# Exhaustive Bipartition Search (Specific to light GBM or Catboost)

After searching extensively I am unable to find a detail explanation and clear example of how exhaustive bipartition search is used by LightGBM (light gradient boosting) as an 'optimal' solution for handling categorical data.

Within the documentation (https://lightgbm.readthedocs.io/en/latest/Features.html#optimal-split-for-categorical-features) we have the following:

**Optimal Split for Categorical Features**

It is common to represent categorical features with one-hot encoding,
but this approach is suboptimal for tree learners. Particularly for
high-cardinality categorical features, a tree built on one-hot features
tends to be unbalanced and needs to grow very deep to achieve good accuracy.

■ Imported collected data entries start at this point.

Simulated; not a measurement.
{"formula": "YZnSn2", "space_group": "P4/nmm", "property": "surface energy and work function", "of": {"face": "(1 0 0)", "termination": "YZnSn2, with YZnSn2 at 2.17 Å beneath it as cut"}, "method": {"name": "r²SCAN on a slab", "program": "dft"}, "notes": ["The slab is bare and stoichiometric. A learned potential (PET-OMat) chose its cut and starting positions, from which r²SCAN relaxed it.", "The values leave out spin–orbit coupling.", "The remaining notes are on the crystal's structure and ground state.", "r²SCAN puts grey tin, the reference for Sn, about 0.1 eV per atom too far below white tin, the metal (against the real difference in Mehl et al., arXiv:2010.07168). So a metal's formation energy can be about 0.1 eV too high for each Sn atom, as our fit to measured intermetallics also finds, with a wide scatter. That changes its energy above the hull only where elemental Sn is a competing phase."], "caution": "Some of these results are doubtful; see the notes after them.", "structure": {"origin_choice": 2, "cell": {"a": 4.334, "c": 9.9}, "sites": [["Y", "2c", 0.25, 0.25, 0.2497], ["Zn", "2a", 0.75, 0.25, 0], ["Sn", "2b", 0.75, 0.25, 0.5], ["Sn", "2c", 0.25, 0.25, 0.8224]], "relaxed_in": "r²SCAN", "starting_structure": "a calculated one from the Materials Project", "slab": {"atoms": 24, "thickness_A": 13.0, "surface_cell": {"a": 4.33, "b": 9.9, "gamma": 90.0}}}, "values": {"surface_energy_J_per_m2": null, "work_function_eV": null}, "ground_state": {"method": "r²SCAN", "program": "dft", "energy_above_hull_meV_per_atom": 32, "magnetic_order": "none"}, "notes_on_the_results": {"notes": ["More than 3.5 Å below the face, neighbouring atoms move 0.5 Å against each other as the slab relaxes, so it may no longer be a piece of this crystal. So its figures are unreliable, and none is given as a value.", "The cut breaks 14.0 Y–Sn (3.15 to 3.29 Å), 4.7 Sn–Sn (3.06 Å), 4.7 Y–Zn (3.29 Å), 4.7 Zn–Sn (2.79 Å) and 4.7 Zn–Zn (3.06 Å) bonds per nm², for the two new faces together."], "on_the_method": {"known_error": "None applies, since it gives no value."}}, "run_times": {"this_property": ["The learned potential PET-OMat, first guess at the structure, which DFT may not use (8 atoms): 16 s on 4 vCPUs (AMD EPYC).", "The learned potential PET-OMat, screening and relaxations of candidate slabs, 3 runs (at most 112 atoms): from 26 s (1 face) to 3.1 min (12 faces) on 16 vCPUs, summing to 4.1 min.", "r²SCAN relaxation in a fixed cell, 4 runs (cell with vacuum): from 24 s (16 atoms, 81 k-points, 4 steps) to 4.8 min (32 atoms, 45 k-points, 21 steps) on 16 vCPUs (Intel Xeon), summing to 7.2 min.", "r²SCAN single point, 5 runs: from 30 s (16 atoms, 637 k-points) to 48 s (32 atoms, 45 k-points, cell with vacuum) on 16 vCPUs (Intel Xeon), summing to 3.1 min.", "r²SCAN single point, 3 runs (8 atoms): from 39 s (1,183 k-points) to 2.8 min (1,125 k-points) on 4 vCPUs (Intel Xeon), summing to 4.5 min.", "Together these used 4.2 vCPU-hours.", "These runs were for 4 cuts of its faces together."]}}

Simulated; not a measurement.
{"formula": "Gd2Mo2O7", "space_group": "I4_1/a", "property": "band gap and magnetic moments under pressure", "method": {"name": "r²SCAN+U (U = 2.7 eV on Mo), from cells of slightly less and more volume with the shape and atoms relaxed, at 0 K", "program": "dft", "known_error": "In our tests of r²SCAN on nine mostly stiff crystals without moments, the gap's dE/d ln V was on average 1.0 eV from the measured one and its dE/dP 7 meV per GPa, though a soft crystal's error per GPa can be many times that, and those tests say nothing of a magnet's slopes."}, "notes": ["The remaining notes are on the crystal's structure and ground state.", "The gap in r²SCAN+U may be too narrow, but a U on Mo or W can also open a gap in a crystal that is really a metal.", "r²SCAN+U can choose the wrong magnetic order, or give one to a crystal that really has none.", "With a U, an order of the d orbitals can distort a crystal far more than it really does."], "caution": "The crystal's structure or ground state is in some doubt; see the notes after the results.", "values": {"gap_slope_with_pressure_meV_per_GPa": -11.3, "gap_slope_with_log_volume_eV": 2.19, "least_direct_gap_slope_with_log_volume_eV": 1.35, "log_moment_slope_with_log_volume": 0.05, "hydrostatic_bulk_modulus_GPa": 194}, "measured": ["Measured on Gd2Mo2O7 (Fd-3m): bulk modulus 151.8 GPa (powder, 295 K, synchrotron XRD in a diamond anvil cell)."], "structure": {"origin_choice": 2, "cell": {"a": 7.346, "c": 10.361}, "sites": [["Gd", "8c", 0, 0, 0], ["Mo", "8d", 0, 0, 0.5], ["O", "4a", 0, 0.25, 0.125], ["O", "8e", 0, 0.25, 0.4153], ["O", "16f", 0.2086, 0.0366, 0.6328]], "relaxed_in": "r²SCAN+U (U = 2.7 eV on Mo)", "starting_structure": "a calculated one from the Materials Project"}, "ground_state": {"method": "r²SCAN+U", "program": "dft", "energy_above_hull_meV_per_atom": 0, "band_gap_eV": 0.81, "magnetic_order": "ferromagnetic"}, "notes_on_the_results": {"notes": ["With 2% less and more volume (steps of 0.02 in ln V), and the shape and atoms relaxed, in the same magnetic order, the pressure changes by +4.05 and −3.72 GPa, which is a bulk modulus of 194 GPa. Each 1% of volume changes a by 0.33% and c by 0.34%.", "The r²SCAN+U gap changes by −45 meV when squeezed and by +43 meV when stretched, so dE/d ln V is 2.19 eV and dE/dP is −11.3 meV per GPa.", "The least direct gap changes by −28 meV when squeezed and by +26 meV when stretched, so its dE/d ln V is 1.35 eV and its dE/dP is −6.9 meV per GPa.", "The integral of the spin density's size, which is 1.65 μB per atom, changes by −0.10% when squeezed and by +0.11% when stretched, so d ln m/d ln V is 0.05. The net moment doesn't change.", "The remaining notes are on the crystal's structure and ground state.", "The crystal's relaxation began in space group Fd-3m with 22 atoms in the primitive cell, and didn't keep that symmetry.", "One compound that might be among its lowest competing phases, Gd₄Mo₄O₁₁ (from the Materials Project, space group Pbam, with 76 atoms in its primitive cell), went uncalculated, so the energy above the hull may be too low."]}, "run_times": {"this_property": ["r²SCAN+U relaxation in a fixed cell, 5 runs (22 atoms, 5×5×5 k-mesh, spin-polarised): from 44 s (1 step) to 3.8 min (6 steps) on 16 vCPUs, summing to 9.1 min.", "r²SCAN+U single point with band energies, 3 runs (22 atoms, 5×5×5 k-mesh, spin-polarised): from 62 s to 63 s (both of those: bands at 17 k-points) on 16 vCPUs (AMD EPYC), summing to 3.1 min.", "Together these used 3.2 vCPU-hours."]}}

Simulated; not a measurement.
{"formula": "FeRu2O6", "space_group": "P4_2/mnm", "property": "plasma frequency and Fermi velocity", "method": {"name": "r²SCAN+U (U = 2.5 eV on Fe)", "program": "The DFT code and BoltzTraP2 26.3.1", "known_error": "In our tests on 28 metals, its plasma frequencies missed the measured ones by 13% in the median and were mostly too high, most of all in the magnets Fe and FeSn, at 1.7 and 2.6 times the measured."}, "notes": ["BoltzTraP2 interpolated the bands from 444 irreducible k-points. The sums over the Fermi surface are at 300 K, without spin–orbit coupling. The plasma frequency is Drude's, unscreened. All electrons are taken to have one mean free path λ, which isn't calculated. Correlations that make electrons heavier are left out.", "These figures depend on the U, and this method can leave a real Mott insulator metallic.", "These are the figures of the magnetic order that is given, and can change much with that order.", "The remaining notes are on the crystal's structure and ground state.", "r²SCAN+U can choose the wrong magnetic order, or give one to a crystal that really has none."], "caution": "Some of these results are doubtful; see the notes after them.", "values": {"plasma_frequency_eV": 1.13, "rms_fermi_velocity_1e5_m_per_s": 1.59, "resistivity_times_mean_free_path_1e-16_ohm_m2": 65.8, "lowest_plasma_frequency_eV": 0.78, "highest_plasma_frequency_eV": 1.61, "resistivity_times_mean_free_path_along_best_axis_1e-16_ohm_m2": 35.4, "resistivity_times_mean_free_path_along_worst_axis_1e-16_ohm_m2": 115}, "structure": {"cell": {"a": 4.544, "c": 9.163}, "sites": [["Fe", "2a", 0, 0, 0], ["Ru", "4e", 0, 0, 0.3309], ["O", "4f", 0.3111, 0.3111, 0], ["O", "8j", 0.3001, 0.3001, 0.3307]], "relaxed_in": "r²SCAN+U (U = 2.5 eV on Fe)", "starting_structure": "a guess, made by putting other elements into another crystal's structure, and relaxing or resizing it with learned potentials"}, "ground_state": {"method": "r²SCAN+U", "program": "dft", "energy_above_hull_meV_per_atom": 0, "magnetic_order": "antiferromagnetic"}, "notes_on_the_results": {"notes": ["The plasma frequency is 0.78 eV in the ab plane and 1.61 along c, with a root mean square of 1.13. On their own k-mesh, these sums have 0.20 states per eV and atom at the Fermi level.", "The resistivity times λ is 115 × 10⁻¹⁶ Ω m² in the ab plane and 35.4 along c, with a harmonic mean of 65.8.", "In this method it has few carriers, whose number rests on a slight overlap of the bands, so these figures are only rough.", "The remaining notes are on the crystal's structure and ground state.", "The crystal comes out as a metal with its U, which suits insulators: a U favours moments, and an order of charges or orbitals that would open a gap can be missed.", "The ground state leaves out spin–orbit coupling, which is strong on Ru, and can change or remove the moments, and with them the order and any gap."]}, "run_times": {"this_property": ["r²SCAN+U single point with band energies, 5 runs (18 atoms, 486 k-points, spin-polarised): from 35 s (bands at 183 k-points) to 62 s (bands at 320 k-points) on 16 vCPUs, summing to 4.3 min.", "BoltzTraP2, band interpolation and Boltzmann transport, 3 runs (18 atoms, 8 bands): from 4 s (82 irreducible k-points) to 6 s (444 irreducible k-points) on 4 vCPUs (AMD EPYC), summing to 14 s.", "Together these used 69 vCPU-minutes."]}}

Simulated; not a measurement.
{"formula": "BaIrZn2Ga", "space_group": "P4/mmm", "property": "electric field gradients and quadrupole couplings", "method": {"name": "r²SCAN", "program": "dft", "known_error": "In our tests on 74 crystals, 83 quadrupole couplings of various elements lay typically 10% from the measured ones, and within 25% four times in five, though small ones can be far off."}, "notes": ["Spin–orbit coupling is left out, which can move the gradients at and beside Ir. In our tests it moved some heavy elements' by next to nothing, and Bi's in Bi₂Se₃ by over half."], "caution": "Some of these results are doubtful; see the notes after them.", "values": {"sites": null}, "structure": {"cell": {"a": 4.909, "c": 4.767}, "sites": [["Ba", "1a", 0, 0, 0], ["Ir", "1d", 0.5, 0.5, 0.5], ["Zn", "2e", 0, 0.5, 0.5], ["Ga", "1c", 0.5, 0.5, 0]], "relaxed_in": "r²SCAN", "starting_structure": "a calculated one from the Open Quantum Materials Database"}, "ground_state": {"method": "r²SCAN", "program": "dft", "energy_above_hull_meV_per_atom": 0, "magnetic_order": "none"}, "notes_on_the_results": {"notes": ["The gradients are for atoms at rest. Vzz is the tensor's principal value of largest size, in 10²¹ V/m², and η its asymmetry. C_Q is the size of eQVzz/h, for ¹⁹¹Ir, which has spin 3/2 and Q = +816 mb (Stone, IAEA, INDC(NDS)-0833, 2021). None is given as a value, since a gradient at Ir didn't settle.", "The gradient at Ir didn't settle, since its Vzz of about +0.30 changes by 0.23 on a coarser mesh of k-points.", "Vzz at other sites: Ba −0.41, Zn −16.6, Ga −23.5.", "At another element's site that isn't called unsure, a coarser mesh of k-points may change the gradient by up to a quarter, or by 0.04 × 10²¹ V/m² where it is small."]}, "run_times": {"this_property": ["r²SCAN single point with electric field gradients, 2 runs (5 atoms, 800 eV cutoff): 74 s (1,600 k-points) and 1.7 min (3,528 k-points) on 4 vCPUs (AMD EPYC)."]}}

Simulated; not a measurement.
{"formula": "AuRhSe4", "space_group": "P2/m", "property": "Bader charges", "method": {"name": "r²SCAN, with Bader's analysis of the density", "program": "our DFT code", "known_error": "In our tests on over 100 crystals, our DFT code's and VASP's mean charges of an element differed by 0.01 e in the median, and by about 0.3 e at most, in perchlorates, where our DFT code's match a calculation with all the electrons."}, "notes": ["A Bader charge is not an oxidation state: in a salt it's usually smaller, and in an alloy it also counts how the atoms share the space.", "Our own script averages the atoms' charges, and gives any maximum of the density on a bond between two like atoms of a non-metal or metalloid to those atoms.", "Electrons between the atoms, as in an electride, count as an atom's unless the density has a maximum there.", "The values leave out spin–orbit coupling."], "caution": "The crystal's structure or ground state is in some doubt; see the notes after the results.", "values": {"mean_charges_e": {"Au": 0.16, "Rh": 0.33, "Se": -0.12}, "mean_basin_volumes_Å3": {"Au": 22.5, "Rh": 15.7, "Se": 23.6}}, "structure": {"cell": {"a": 4.911, "b": 3.721, "c": 7.247, "beta": 91.55}, "sites": [["Au", "1a", 0, 0, 0], ["Rh", "1f", 0, 0.5, 0.5], ["Se", "2m", 0.301, 0, 0.3974], ["Se", "2n", 0.2069, 0.5, 0.8181]], "relaxed_in": "r²SCAN", "starting_structure": "a guess, made by putting other elements into another crystal's structure, and relaxing or resizing it with learned potentials"}, "ground_state": {"method": "r²SCAN", "program": "our DFT code", "energy_above_hull_meV_per_atom": 0, "magnetic_order": "none"}, "notes_on_the_results": {"notes": ["The remaining notes are on the crystal's structure and ground state.", "The ground state's bands, in r²SCAN, touch or overlap only slightly, and that functional can close a real gap."]}, "run_times": {"this_property": ["Our DFT code, r²SCAN single point with Bader charges (6 atoms, 660 k-points): 35 s on 4 vCPUs (AMD EPYC)."]}}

Instead of one-hot encoding, the optimal solution is to split on a
categorical feature by partitioning its categories into 2 subsets. If
the feature has k categories, there are 2^(k-1) - 1 possible
partitions. But there is an efficient solution for regression trees[8].
It needs about O(k * log(k)) to find the optimal partition.

The basic idea is to sort the categories according to the training
objective at each split. More specifically, LightGBM sorts the
histogram (for a categorical feature) according to its accumulated
values (sum_gradient / sum_hessian) and then finds the best split on
the sorted histogram.


There are also discussions on Githut (e.g https://github.com/microsoft/LightGBM/issues/699) however none seem to present a clear and detailed example of how this work.

Is anyone please able to explain:

1. By way of example how this bipartition search works in particular e.g. for a regression problem with a single categorical feature
2. *why it is optimal**? The light gradient boosting material reference a paper*.